# TASK GOAL
In the mailing list message on except expressions below, find the values that, it says, nobody would ever suggest should all be treated the same everywhere, and list every one of them.

# TEXT EXCERPT
[Python-ideas] except expression

Nick Coghlan ncoghlan at gmail.com
Wed Feb 19 15:03:39 CET 2014


On 19 February 2014 23:52, Chris Angelico <rosuav at gmail.com> wrote:
> On Thu, Feb 20, 2014 at 12:39 AM, Steven D'Aprano <steve at pearwood.info> wrote:
>> On Wed, Feb 19, 2014 at 10:28:59PM +1000, Nick Coghlan wrote:
>>
>>> Either way, based on your survey of the stdlib, I agree with MAL's
>>> suggestion to also rule out embedded name binding. The example you
>>> give in the PEP of losing the distinction between whether an iterator
>>> yielded a new incremental value or terminated and returned a final
>>> value is another sign that allowing name binding is a potential bug
>>> magnet, because it conflates two different return channels into one.
>>
>> Hmmm, I think that's a bit strong. If combining the iterator's yield
>> value and the iterator's return value is a mistake, that's not the
>> syntax that makes it a mistake, it's that the very idea of doing so is
>> wrong.
>
> And by the way, I'd say that it's wrong *in the general sense* to
> conflate yield/return, but such conflations happen all the time. We
> can use 'or' to turn any falsy value into some specific thing:
>
> def foo(widget, n=None):
>     """Frob the widget n times, or once for each spam"""
>     for i in range(n or len(widget.spam)):
>         widget.frob()
>
> Nobody would ever suggest that 0, None, [], and "" should all be
> treated the same everywhere, but pass any of them to this function and
> it'll do the same thing.
>
> By moving the conflation as far outward as possible, we maintain the
> distinction as long as possible. At the point where the programmer
> knows that the two channels must mean the same thing, they can get
> merged. It's like merging stdout and stderr of a process prior to
> giving the text to a human.

# SOURCE MATERIAL
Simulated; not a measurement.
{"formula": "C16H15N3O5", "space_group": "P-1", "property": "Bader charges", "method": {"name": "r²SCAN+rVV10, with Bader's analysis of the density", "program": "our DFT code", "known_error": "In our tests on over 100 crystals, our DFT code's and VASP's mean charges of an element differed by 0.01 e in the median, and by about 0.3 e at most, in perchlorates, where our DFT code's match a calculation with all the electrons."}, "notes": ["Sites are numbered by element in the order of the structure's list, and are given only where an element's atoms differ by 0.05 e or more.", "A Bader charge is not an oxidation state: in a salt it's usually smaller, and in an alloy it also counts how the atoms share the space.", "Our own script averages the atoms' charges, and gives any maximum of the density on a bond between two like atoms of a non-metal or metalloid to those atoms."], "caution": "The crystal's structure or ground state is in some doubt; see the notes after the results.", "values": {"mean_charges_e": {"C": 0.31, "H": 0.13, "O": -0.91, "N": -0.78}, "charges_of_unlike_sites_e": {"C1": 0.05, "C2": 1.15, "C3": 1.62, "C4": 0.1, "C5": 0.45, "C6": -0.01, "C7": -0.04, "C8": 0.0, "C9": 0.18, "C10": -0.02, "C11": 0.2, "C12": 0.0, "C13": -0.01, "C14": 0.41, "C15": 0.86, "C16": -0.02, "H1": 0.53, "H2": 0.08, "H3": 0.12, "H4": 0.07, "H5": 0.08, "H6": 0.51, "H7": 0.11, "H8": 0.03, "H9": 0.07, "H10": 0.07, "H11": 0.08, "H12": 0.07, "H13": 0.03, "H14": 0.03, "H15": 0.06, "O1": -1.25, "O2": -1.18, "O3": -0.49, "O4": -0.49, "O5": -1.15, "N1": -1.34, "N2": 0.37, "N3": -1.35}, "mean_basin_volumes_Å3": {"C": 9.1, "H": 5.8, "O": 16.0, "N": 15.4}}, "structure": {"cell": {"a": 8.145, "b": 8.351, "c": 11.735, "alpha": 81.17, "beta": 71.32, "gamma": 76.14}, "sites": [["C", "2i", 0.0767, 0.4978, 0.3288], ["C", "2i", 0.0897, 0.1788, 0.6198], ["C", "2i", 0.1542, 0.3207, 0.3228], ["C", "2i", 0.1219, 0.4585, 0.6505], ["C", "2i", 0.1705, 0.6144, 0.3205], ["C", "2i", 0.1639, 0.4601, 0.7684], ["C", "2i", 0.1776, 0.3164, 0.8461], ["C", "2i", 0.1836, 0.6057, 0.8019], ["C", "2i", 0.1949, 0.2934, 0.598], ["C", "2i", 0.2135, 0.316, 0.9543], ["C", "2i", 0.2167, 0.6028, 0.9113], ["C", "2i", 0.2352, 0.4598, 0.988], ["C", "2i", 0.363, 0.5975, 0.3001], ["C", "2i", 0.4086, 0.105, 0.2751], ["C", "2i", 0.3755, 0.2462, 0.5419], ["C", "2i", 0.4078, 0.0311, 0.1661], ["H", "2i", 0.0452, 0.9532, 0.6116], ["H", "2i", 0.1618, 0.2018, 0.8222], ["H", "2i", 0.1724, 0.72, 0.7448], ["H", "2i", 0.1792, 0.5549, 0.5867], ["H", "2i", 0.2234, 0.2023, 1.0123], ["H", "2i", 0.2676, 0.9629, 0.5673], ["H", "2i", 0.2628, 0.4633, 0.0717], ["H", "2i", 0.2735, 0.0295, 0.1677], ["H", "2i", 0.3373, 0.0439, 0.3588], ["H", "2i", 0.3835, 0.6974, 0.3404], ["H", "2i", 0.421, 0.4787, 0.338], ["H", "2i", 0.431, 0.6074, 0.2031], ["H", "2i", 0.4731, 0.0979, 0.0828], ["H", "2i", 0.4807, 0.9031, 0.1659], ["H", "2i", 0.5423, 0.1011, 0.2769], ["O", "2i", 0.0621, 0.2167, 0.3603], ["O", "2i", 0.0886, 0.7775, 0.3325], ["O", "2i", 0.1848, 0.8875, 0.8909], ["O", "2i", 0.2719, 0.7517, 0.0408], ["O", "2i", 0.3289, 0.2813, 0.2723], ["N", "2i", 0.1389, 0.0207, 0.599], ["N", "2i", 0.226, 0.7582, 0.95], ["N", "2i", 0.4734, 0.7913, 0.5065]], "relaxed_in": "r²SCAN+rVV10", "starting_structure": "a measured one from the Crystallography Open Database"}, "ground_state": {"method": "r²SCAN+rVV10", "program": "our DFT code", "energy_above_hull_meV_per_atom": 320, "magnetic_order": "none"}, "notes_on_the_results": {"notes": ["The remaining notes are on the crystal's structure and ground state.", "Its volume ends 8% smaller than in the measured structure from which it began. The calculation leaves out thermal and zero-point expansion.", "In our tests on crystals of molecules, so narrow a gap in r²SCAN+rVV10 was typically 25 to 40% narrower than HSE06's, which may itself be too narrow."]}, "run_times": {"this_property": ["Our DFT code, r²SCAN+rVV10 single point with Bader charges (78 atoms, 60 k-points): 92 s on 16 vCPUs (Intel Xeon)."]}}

# SOLUTION
The values are 0, None, [], and "".